Brad DeLong reflects thoughtfully on the differences between classical Greeks and modern liberals in their views about war. Given the choice among the honorable but unstrategic Hector, the skilled but slaughter-mad Achilles, and the wily Odysseus, Brad opts for Odysseus, though with reservations.

I see his point: Odysseus is committed to what Sheldon Wolin (writing about Machiavelli) called "the economy of violence": i.e., shedding as little blood as possible given the situation. That's an improvement compared to Achilles, or Agamemnon for that matter.
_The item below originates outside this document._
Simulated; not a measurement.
{"formula": "Tb2Si2O7", "space_group": "P-1", "property": "orbital make-up of the electronic states", "method": {"name": "r²SCAN, with Löwdin's projections of the states", "program": "our DFT code", "known_error": "In our tests on 61 crystals, our DFT code and VASP agreed within 0.05 eV on a centre and 1 point on a share nine times in ten, but another choice of orbitals often changes a share by 10 to 60% of itself, and typically moves a centre by 0.1 eV, or by 0.3 for an early metal's d and 0.7 for a metal's p."}, "notes": ["Our DFT code projects the states on free atoms' orbitals, made orthogonal by Löwdin's method, and our own script averages over energy, so counts and shares are approximate.", "A shell's centre is the mean energy of the middle 80% of its filled states, over all its element's atoms, and its marks are the means around their 10% and 90% points. Its count includes its share of the bonds, so a formally empty shell has one too.", "What a shell has below the lowest energy that is counted, as in the 2s bands of N, O and F, is left out, so its count can be short.", "Energies are from the valence-band top, and states are counted down to −12 eV. A shell may have gaps between its marks, so its centre is a mean and needn't be a level. Weight in a distant band can pull a mark far out, and the centre too.", "The shares of the highest filled and the lowest empty state are means over any states that are degenerate with them. Those within 0.3 eV can differ, since a flatter band nearby can outweigh that state.", "The d shell of Tb is wide enough to take in part of the neighbours' states, so its weight in the filled states can be too high.", "The remaining notes are on the crystal's structure and ground state.", "Tb is calculated as trivalent, with its 4f electrons held in the core, so their moment and levels are left out. Its PAW file is pslibrary's, regenerated with an added f projector that was set by agreement with VASP.", "Tb's filled 4f level can really lie above the anions' bands, and narrow the gap greatly.", "The gap in r²SCAN is usually too narrow, unless a real 4f level lies inside it."], "caution": "Some of these results are doubtful; see the notes after them.", "values": {"filled_shells": {"Tb 5d": {"electrons_per_atom": 1.1, "centre_eV": -3.16, "lower_mark_eV": -5.3, "upper_mark_eV": -1.2}, "Si 3p": {"electrons_per_atom": 0.9, "centre_eV": -4.29, "lower_mark_eV": -6.1, "upper_mark_eV": -2.2}, "O 2p": {"electrons_per_atom": 5.0, "centre_eV": -2.65, "lower_mark_eV": -5.4, "upper_mark_eV": -0.8}}, "shares_within_0.3_eV_of_the_valence_band_top_percent": {"O 2p": 95, "Tb 5d": 3, "the rest": 2}, "shares_within_0.3_eV_of_the_conduction_band_bottom_percent": {"Tb 5d": 36, "O 2p": 6, "Si 3p": 2, "the rest": 56}, "shares_of_the_highest_filled_state_percent": {"O 2p": 97, "Tb 5d": 1, "the rest": 2}, "shares_of_the_lowest_empty_state_percent": {"Tb 5d": 23, "O 2p": 4, "Si 3p": 1, "the rest": 72}}, "structure": {"cell": {"a": 6.628, "b": 6.655, "c": 12.049, "alpha": 94.2, "beta": 90.87, "gamma": 91.72}, "sites": [["Tb", "2i", 0.0513, 0.326, 0.1158], ["Tb", "2i", 0.1171, 0.0886, 0.3591], ["Tb", "2i", 0.3268, 0.8264, 0.1085], ["Tb", "2i", 0.369, 0.225, 0.632], ["Si", "2i", 0.1451, 0.6249, 0.3821], ["Si", "2i", 0.1549, 0.1503, 0.8839], ["Si", "2i", 0.3766, 0.7281, 0.5955], ["Si", "2i", 0.4886, 0.6676, 0.8254], ["O", "2i", 0.0009, 0.3347, 0.918], ["O", "2i", 0.0018, 0.9894, 0.8145], ["O", "2i", 0.0358, 0.2301, 0.5733], ["O", "2i", 0.0745, 0.4174, 0.3139], ["O", "2i", 0.2273, 0.9075, 0.6228], ["O", "2i", 0.2308, 0.0856, 0.0035], ["O", "2i", 0.2877, 0.7789, 0.314], ["O", "2i", 0.2885, 0.5747, 0.4909], ["O", "2i", 0.3015, 0.7094, 0.9064], ["O", "2i", 0.3482, 0.2114, 0.8137], ["O", "2i", 0.3565, 0.4879, 0.1261], ["O", "2i", 0.3784, 0.1385, 0.2108], ["O", "2i", 0.4001, 0.5733, 0.696], ["O", "2i", 0.4155, 0.1717, 0.4458]], "relaxed_in": "r²SCAN", "starting_structure": "a measured one from the Crystallography Open Database"}, "ground_state": {"method": "r²SCAN", "program": "our DFT code", "energy_above_hull_meV_per_atom": 0, "magnetic_order_without_4f_moments": "none"}, "notes_on_the_results": {"notes": ["The rest of the states lies in shells that aren't named, such as most elements' outer s, or in no orbital, as between the atoms. At the conduction-band bottom it is so large that the named shells are a poor description. Most metals' empty p shells aren't projected on, so their neighbours' counts and shares take in part of that weight."]}, "run_times": {"this_property": ["Our DFT code, r²SCAN single point with density of states (44 atoms, 48 k-points, 405-point k-mesh for the density of states): 3.9 min on 16 vCPUs (AMD EPYC)."]}}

Still, as a hero for liberals Odysseus just won't do.

The Odysseus who fights before Troy isn't nearly as nice as the charming hero of the Odyssey, courageous in the face of long suffering and devoted to the wife and child he hasn't seen for twenty years. Odysseus in the Odyssey is resourceful, but he keeps his resourcefulness within decent limits: he'd rather starve than eat the cattle of Helios (Odyssey, V). He seems to have learned, somewhere in the course of his wanderings, that there are some things you just can't get away with.

The Trojan War Odysseus knows no such limits. Having unsuccessfully feigned madness to duck out of his commitment to fight, he:

-- uses poisoned arrows (or so Athena tells Telemachus in Odyssey I, 350);

-- promises to spare the captive Dolon in return for information, stands by while his confederate Diomedes kills the prisoner, and then piously dedicates some of what he and Diomedes loot from the corpse as an offering to Athena (Iliad X, 330-405);

-- and, of course, comes up with the idea of the Trojan Horse, combining treachery (a false peace agreement) and blasphemy (the horse is sacred to Poseidon, and the wooden horse was presented as an sacrificial offering).

So the wily Odysseus is both a coward and a war criminal.

Yes, different cultures have different standards, and the Homeric ethos admired successful deceit more than we moderns do. But Odysseus isn't just a scoundrel by our standards; he's a scoundrel by those of his own time. As Athena says to Telemachus, the first person Odysseus went to for the arrow poison wouldn't give it to him, "because he feared the gods." (On one interpretation, Odysseuss's sufferings in the Odyssey represent the expiation of his earlier wrongdoing and can be seen as the cause of his moral regeneration.)

So liberals can't justly lay claim to Odysseus: he is the lawful property of the terrorists and the scoundrels who write memos justifying torture.